- YOUR ASSIGNMENT: Wherever the line with "PBEsol predicts that Al3ZnCo4" sits in the listing below, transcribe from it up to and including the line with "r2SCAN predicts that", exactly, and leave the remaining lines out.

- DATA EXTRACTS:
MACE-MPA-0 (machine-learned potential) predicts that V2Cr3Ru (R-3m) has a bulk modulus of 189 GPa.
PBEsol predicts that Cs2GeCl3Br (I4mm) has a CBM effective mass of 0.24 m_0.
HSE06 predicts that HgYCsSe3 (Cmcm) (+0.75% [010] uniaxial strain) has a cell volume per atom of 32.3 Å³ per atom. When unstrained HgYCsSe3 (Cmcm) is measured, the volume is 30.65 Å³/atom (153 K, diffraction).
PBEsol predicts that Al3ZnCo4 (P4/mmm) (at the lattice parameters of Co4ZnGa3) has a calculated Eg of 0.00 eV.
HSE06 gives Zn3SeTe2 (C222) a CBM effective mass of 0.10 m_0.
LDA predicts that an atomically thin sheet of Sn4Se3Te (biaxially strained in plane by +2.25%) has a VBM depth below vacuum of 4.90 eV.
r2SCAN predicts that Ti2SiGe (Pmmm) (+4.5% shear strain between [001] and [100]) has an average distance from each atom to its closest neighbor of 2.622 Å, a min. Si–1NN distance of 2.622 Å and a longest Si–X distance (X = first-shell neighbor) of 2.940 Å.
HSE06 gives CrIr2Ni9 (P4/mmm) (on the lattice of CrFe2Ni9) a net magnetic moment μ of 1.19 μB per atom.
r2SCAN gives Sr2In2S5 (Ima2) a cell volume per atom of 26.2 Å³ per atom.
r2SCAN gives NiAgI4 (C2) (strained +1.5% in shear between [010] and [100]) a maximum site-projected spin moment of 1.385 μ_B.
PBEsol gives AuAgCl6 (P312) a cell volume per atom of 22.7 Å³ per atom.
rev-vdW-DF2 gives MoW3S8 (Imm2) (ε_biax = -2% in the (010) plane) a hole effective mass mh* harmonically averaged over directions of 0.822 m_0, an E_strain of 13.84 meV per atom and a mean in-plane stress (negative in compression) of -6.202 GPa.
First-principles data

HSE06 + Boltzmann transport with a constant relaxation time predicts that L12 Zr3Al (structure optimized with r2SCAN) (remark: the same calculation in r2SCAN missed its lab check on Hall coefficients for a constant mean free path; the mean Hall coefficient's sign depends on the scattering that is assumed) has a low-field Hall coefficient R0 at T = 295 K of 1.91 ×10⁻¹⁰ m³/C.
LAK + Boltzmann transport with a constant mean free path gives Ir2Si [Pnma] (r2SCAN structure, axes b < a < c) (remark: the same calculation in r2SCAN missed its lab check; a component's sign depends on the scattering that is assumed) an ordinary low-field Hall coefficient RH for B ∥ a at 295 K (negative for electrons) of 2.32 ×10⁻¹⁰ m³/C, a low-field Hall coefficient R0 for H ∥ b at T = 295 K of -0.547 ×10⁻¹⁰ m³/C, an ordinary Hall coefficient R0 in the low-field limit (T = 295 K, H ∥ c, negative for electrons) of -1.04 ×10⁻¹⁰ m³/C and an ordinary Hall coefficient R0 in the weak-field limit at 295 K, averaged over directions (negative for electron-like carriers) of 0.242 ×10⁻¹⁰ m³/C.
PBEsol + Boltzmann transport with a constant relaxation time gives B2 LuMg (structure optimized with r2SCAN) (remark: the same calculation in r2SCAN missed its lab check on Hall coefficients for a constant mean free path; the mean Hall coefficient's sign depends on the scattering that is assumed) a low-field Hall coefficient R0 at T = 295 K of -0.880 ×10⁻¹⁰ m³/C.
LAK + Boltzmann transport with a constant mean free path predicts that BaCu8As4 [#87] (structure optimized with r2SCAN) (remark: the same calculation in r2SCAN missed its lab check; so anisotropic that a polycrystal's value can lie far from the mean) has an ordinary low-field Hall coefficient RH for B ∥ a at 295 K (negative for electrons) of 4.81 ×10⁻¹⁰ m³/C, an ordinary Hall coefficient R0 in the low-field limit (T = 295 K, H ∥ c, negative for electrons) of 1.48 ×10⁻¹⁰ m³/C and an ordinary Hall coefficient R0 in the weak-field limit at 295 K, averaged over directions (negative for electron-like carriers) of 3.70 ×10⁻¹⁰ m³/C.
HSE06 + Boltzmann transport with a constant relaxation time predicts that NiPd2Te2 [Ibam] (r2SCAN structure, axes c < a < b) (remark: the same calculation in r2SCAN missed its lab check on Hall coefficients for a constant mean free path; the mean Hall coefficient's sign depends on the scattering that is assumed) has an ordinary low-field Hall coefficient RH for B ∥ a at 295 K (negative for electrons) of 5.42 ×10⁻¹⁰ m³/C, a low-field Hall coefficient R0 for H ∥ b at T = 295 K of -2.06 ×10⁻¹⁰ m³/C, an ordinary Hall coefficient R0 in the low-field limit (T = 295 K, H ∥ c, negative for electrons) of 1.46 ×10⁻¹⁰ m³/C and an ordinary Hall coefficient R0 in the weak-field limit at 295 K, averaged over directions (negative for electron-like carriers) of 1.61 ×10⁻¹⁰ m³/C.
HSE06 + Boltzmann transport with a constant relaxation time predicts that L21 Cu2TiIn (structure optimized with r2SCAN) (remark: the same calculation in r2SCAN missed its lab check on Hall coefficients for a constant mean free path) has a low-field Hall coefficient R0 at T = 295 K of -2.20 ×10⁻¹⁰ m³/C.
HSE06 + Boltzmann transport with a constant mean free path gives LiSr2Ge3 [Fddd] (r2SCAN structure, axes a < b < c) (remark: the same calculation in r2SCAN missed its lab check; its Fermi surface is small, so slight doping could change this greatly; so anisotropic that a polycrystal's value can lie far from the mean) an ordinary low-field Hall coefficient RH for B ∥ a at 295 K (negative for electrons) of 115 ×10⁻¹⁰ m³/C, a low-field Hall coefficient R0 for H ∥ b at T = 295 K of 61.3 ×10⁻¹⁰ m³/C, an ordinary Hall coefficient R0 in the low-field limit (T = 295 K, H ∥ c, negative for electrons) of -134 ×10⁻¹⁰ m³/C and an ordinary Hall coefficient R0 in the weak-field limit at 295 K, averaged over directions (negative for electron-like carriers) of 14.1 ×10⁻¹⁰ m³/C.
HSE06 + Boltzmann transport with a constant relaxation time predicts that B11 TiAu (structure optimized with r2SCAN) (remark: the same calculation in r2SCAN missed its lab check on Hall coefficients for a constant mean free path; so anisotropic that a polycrystal's value can lie far from the mean) has an ordinary low-field Hall coefficient RH for B ∥ a at 295 K (negative for electrons) of 0.357 ×10⁻¹⁰ m³/C, an ordinary Hall coefficient R0 in the low-field limit (T = 295 K, H ∥ c, negative for electrons) of 1.64 ×10⁻¹⁰ m³/C and an ordinary Hall coefficient R0 in the weak-field limit at 295 K, averaged over directions (negative for electron-like carriers) of 0.785 ×10⁻¹⁰ m³/C.
HSE06 + Boltzmann transport with a constant relaxation time gives Y2Ru3Ge5 [Ibam] (r2SCAN structure, axes c < a < b) (remark: the same calculation in r2SCAN missed its lab check on Hall coefficients for a constant mean free path; this method found a gap on its coarse mesh, which may be false; the mean Hall coefficient's sign depends on the scattering that is assumed; so anisotropic that a polycrystal's value can lie far from the mean) an ordinary low-field Hall coefficient RH for B ∥ a at 295 K (negative for electrons) of -18.9 ×10⁻¹⁰ m³/C, a low-field Hall coefficient R0 for H ∥ b at T = 295 K of 9.34 ×10⁻¹⁰ m³/C, an ordinary Hall coefficient R0 in the low-field limit (T = 295 K, H ∥ c, negative for electrons) of 1.82 ×10⁻¹⁰ m³/C and an ordinary Hall coefficient R0 in the weak-field limit at 295 K, averaged over directions (negative for electron-like carriers) of -2.58 ×10⁻¹⁰ m³/C.
PBEsol + Boltzmann transport with a constant mean free path predicts that Y2Ni12P7 [#174] (structure optimized with r2SCAN) (remark: the same calculation in r2SCAN missed its lab check; so anisotropic that a polycrystal's value can lie far from the mean) has an ordinary low-field Hall coefficient RH for B ∥ a at 295 K (negative for electrons) of 1.31 ×10⁻¹⁰ m³/C, an ordinary Hall coefficient R0 in the low-field limit (T = 295 K, H ∥ c, negative for electrons) of 12.4 ×10⁻¹⁰ m³/C and an ordinary Hall coefficient R0 in the weak-field limit at 295 K, averaged over directions (negative for electron-like carriers) of 5.02 ×10⁻¹⁰ m³/C.
LAK + Boltzmann transport with a constant relaxation time predicts that In5Bi3 [#140] (structure optimized with r2SCAN) (remark: the same calculation in r2SCAN missed its lab check on Hall coefficients for a constant mean free path; without dispersion, so weakly bound layers or chains may lie too far apart; a component's sign depends on the scattering that is assumed; may not be converged) has an ordinary low-field Hall coefficient RH for B ∥ a at 295 K (negative for electrons) of -6.44 ×10⁻¹⁰ m³/C, an ordinary Hall coefficient R0 in the low-field limit (T = 295 K, H ∥ c, negative for electrons) of 0.798 ×10⁻¹⁰ m³/C and an ordinary Hall coefficient R0 in the weak-field limit at 295 K, averaged over directions (negative for electron-like carriers) of -4.03 ×10⁻¹⁰ m³/C.
r²SCAN + Boltzmann transport with a constant mean free path gives BaNiSn3 [#107] (structure optimized with r2SCAN) (remark: this method missed its lab check; the bands' parts of the mean Hall coefficient nearly cancel, so unequal scattering could change even its sign) an ordinary low-field Hall coefficient RH for B ∥ a at 295 K (negative for electrons) of 1.51 ×10⁻¹⁰ m³/C, an ordinary Hall coefficient R0 in the low-field limit (T = 295 K, H ∥ c, negative for electrons) of 2.69 ×10⁻¹⁰ m³/C and an ordinary Hall coefficient R0 in the weak-field limit at 295 K, averaged over directions (negative for electron-like carriers) of 1.90 ×10⁻¹⁰ m³/C.
LAK + Boltzmann transport with a constant relaxation time predicts that L21 Ni2TaGa (structure optimized with r2SCAN) (remark: the same calculation in r2SCAN missed its lab check on Hall coefficients for a constant mean free path; the lattice has imaginary phonons at 295 K in one or more functionals) has a low-field Hall coefficient R0 at T = 295 K of 1.72 ×10⁻¹⁰ m³/C.
r²SCAN + Boltzmann transport with a constant relaxation time gives Sr2Cu2O5 [#55] (r²SCAN meta-GGA geometry, axes labelled b, a, c from longest to shortest) (remark: this method missed its lab check on Hall coefficients for a constant mean free path; it has a gap, or nearly one, in some functional, so may be no metal; the mean Hall coefficient's sign depends on the scattering that is assumed; so anisotropic that a polycrystal's value can lie far from the mean) an ordinary low-field Hall coefficient RH for B ∥ a at 295 K (negative for electrons) of -33.2 ×10⁻¹⁰ m³/C, a low-field Hall coefficient R0 for H ∥ b at T = 295 K of -20.2 ×10⁻¹⁰ m³/C, an ordinary Hall coefficient R0 in the low-field limit (T = 295 K, H ∥ c, negative for electrons) of 29.8 ×10⁻¹⁰ m³/C and an ordinary Hall coefficient R0 in the weak-field limit at 295 K, averaged over directions (negative for electron-like carriers) of -7.88 ×10⁻¹⁰ m³/C.
r²SCAN with spin–orbit coupling + Boltzmann transport with a constant mean free path predicts that Li2AgSn [Fm-3m] (r2SCAN structure) (remark: the same calculation in r2SCAN missed its lab check; the lattice has imaginary phonons at 295 K in one or more functionals) has a low-field Hall coefficient R0 at T = 295 K of 0.732 ×10⁻¹⁰ m³/C.
r²SCAN + Boltzmann transport with a constant mean free path gives LuRhGe [#62] (structure optimized with r2SCAN, axes chosen so that c > a > b) (remark: this method missed its lab check; the bands' parts of the mean Hall coefficient nearly cancel, so unequal scattering could change even its sign) an ordinary low-field Hall coefficient RH for B ∥ a at 295 K (negative for electrons) of 3.47 ×10⁻¹⁰ m³/C, a low-field Hall coefficient R0 for H ∥ b at T = 295 K of 2.01 ×10⁻¹⁰ m³/C, an ordinary Hall coefficient R0 in the low-field limit (T = 295 K, H ∥ c, negative for electrons) of -5.17 ×10⁻¹⁰ m³/C and an ordinary Hall coefficient R0 in the weak-field limit at 295 K, averaged over directions (negative for electron-like carriers) of 0.107 ×10⁻¹⁰ m³/C.
r²SCAN with spin–orbit coupling + Boltzmann transport with a constant mean free path gives CaPtSi [#198] (structure optimized with r2SCAN) (remark: the same calculation in r2SCAN missed its lab check) a low-field Hall coefficient R0 at T = 295 K of 8.88 ×10⁻¹⁰ m³/C.
PBEsol + Boltzmann transport with a constant relaxation time predicts that La2PI2 [#164] (structure optimized with r2SCAN) (remark: the same calculation in r2SCAN missed its lab check on Hall coefficients for a constant mean free path; without dispersion, so weakly bound layers or chains may lie too far apart; so anisotropic that a polycrystal's value can lie far from the mean; numerically unsure, as it hardly conducts in one direction) has an ordinary low-field Hall coefficient RH for B ∥ a at 295 K (negative for electrons) of -3.67 ×10⁻¹⁰ m³/C, an ordinary Hall coefficient R0 in the low-field limit (T = 295 K, H ∥ c, negative for electrons) of -8.59 ×10⁻¹⁰ m³/C and an ordinary Hall coefficient R0 in the weak-field limit at 295 K, averaged over directions (negative for electron-like carriers) of -5.31 ×10⁻¹⁰ m³/C.
HSE06 + Boltzmann transport with a constant relaxation time predicts that YCuP2 [P4/nmm] (r2SCAN structure) (remark: the same calculation in r2SCAN missed its lab check on Hall coefficients for a constant mean free path; the mean Hall coefficient's sign depends on the scattering that is assumed; so anisotropic that a polycrystal's value can lie far from the mean; numerically unsure, as it hardly conducts in one direction) has an ordinary low-field Hall coefficient RH for B ∥ a at 295 K (negative for electrons) of -5.75 ×10⁻¹⁰ m³/C, an ordinary Hall coefficient R0 in the low-field limit (T = 295 K, H ∥ c, negative for electrons) of 0.712 ×10⁻¹⁰ m³/C and an ordinary Hall coefficient R0 in the weak-field limit at 295 K, averaged over directions (negative for electron-like carriers) of -3.60 ×10⁻¹⁰ m³/C.
r²SCAN + Boltzmann transport with a constant mean free path gives LaCuPb [#194] (structure optimized with r2SCAN) (remark: this method missed its lab check; the mean Hall coefficient's sign depends on the scattering that is assumed; the bands' parts of the mean Hall coefficient nearly cancel, so unequal scattering could change even its sign; so anisotropic that a polycrystal's value can lie far from the mean) an ordinary low-field Hall coefficient RH for B ∥ a at 295 K (negative for electrons) of -7.42 ×10⁻¹⁰ m³/C, an ordinary Hall coefficient R0 in the low-field limit (T = 295 K, H ∥ c, negative for electrons) of -0.863 ×10⁻¹⁰ m³/C and an ordinary Hall coefficient R0 in the weak-field limit at 295 K, averaged over directions (negative for electron-like carriers) of -5.24 ×10⁻¹⁰ m³/C.
r²SCAN with spin–orbit coupling + Boltzmann transport with a constant mean free path predicts that ScRuP [#189] (structure optimized with r2SCAN) (remark: the same calculation in r2SCAN missed its lab check; so anisotropic that a polycrystal's value can lie far from the mean) has an ordinary low-field Hall coefficient RH for B ∥ a at 295 K (negative for electrons) of -2.99 ×10⁻¹⁰ m³/C, an ordinary Hall coefficient R0 in the low-field limit (T = 295 K, H ∥ c, negative for electrons) of 53.4 ×10⁻¹⁰ m³/C and an ordinary Hall coefficient R0 in the weak-field limit at 295 K, averaged over directions (negative for electron-like carriers) of 15.8 ×10⁻¹⁰ m³/C.
PBEsol + Boltzmann transport with a constant relaxation time predicts that BaIn2 [#74] (r²SCAN geometry, a < b < c setting) (remark: the same calculation in r2SCAN missed its lab check on Hall coefficients for a constant mean free path) has an ordinary low-field Hall coefficient RH for B ∥ a at 295 K (negative for electrons) of -3.39 ×10⁻¹⁰ m³/C, a low-field Hall coefficient R0 for H ∥ b at T = 295 K of -0.526 ×10⁻¹⁰ m³/C, an ordinary Hall coefficient R0 in the low-field limit (T = 295 K, H ∥ c, negative for electrons) of -3.90 ×10⁻¹⁰ m³/C and an ordinary Hall coefficient R0 in the weak-field limit at 295 K, averaged over directions (negative for electron-like carriers) of -2.61 ×10⁻¹⁰ m³/C.
r²SCAN with spin–orbit coupling + Boltzmann transport with a constant mean free path gives Heusler Pd2ZrAl (structure optimized with r2SCAN) (remark: the same calculation in r2SCAN missed its lab check; the lattice has imaginary phonons at 295 K in one or more functionals) a low-field Hall coefficient R0 at T = 295 K of 0.019 ×10⁻¹⁰ m³/C.
r²SCAN with spin–orbit coupling + Boltzmann transport with a constant mean free path gives K2Mg5Sn3 [I4/mmm] (r2SCAN structure) (remark: the same calculation in r2SCAN missed its lab check; a component's sign depends on the scattering that is assumed; so anisotropic that a polycrystal's value can lie far from the mean) an ordinary low-field Hall coefficient RH for B ∥ a at 295 K (negative for electrons) of 40.2 ×10⁻¹⁰ m³/C, an ordinary Hall coefficient R0 in the low-field limit (T = 295 K, H ∥ c, negative for electrons) of 44.3 ×10⁻¹⁰ m³/C and an ordinary Hall coefficient R0 in the weak-field limit at 295 K, averaged over directions (negative for electron-like carriers) of 41.5 ×10⁻¹⁰ m³/C.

- ANSWER:
PBEsol predicts that Al3ZnCo4 (P4/mmm) (at the lattice parameters of Co4ZnGa3) has a calculated Eg of 0.00 eV.
HSE06 gives Zn3SeTe2 (C222) a CBM effective mass of 0.10 m_0.
LDA predicts that an atomically thin sheet of Sn4Se3Te (biaxially strained in plane by +2.25%) has a VBM depth below vacuum of 4.90 eV.
r2SCAN predicts that Ti2SiGe (Pmmm) (+4.5% shear strain between [001] and [100]) has an average distance from each atom to its closest neighbor of 2.622 Å, a min. Si–1NN distance of 2.622 Å and a longest Si–X distance (X = first-shell neighbor) of 2.940 Å.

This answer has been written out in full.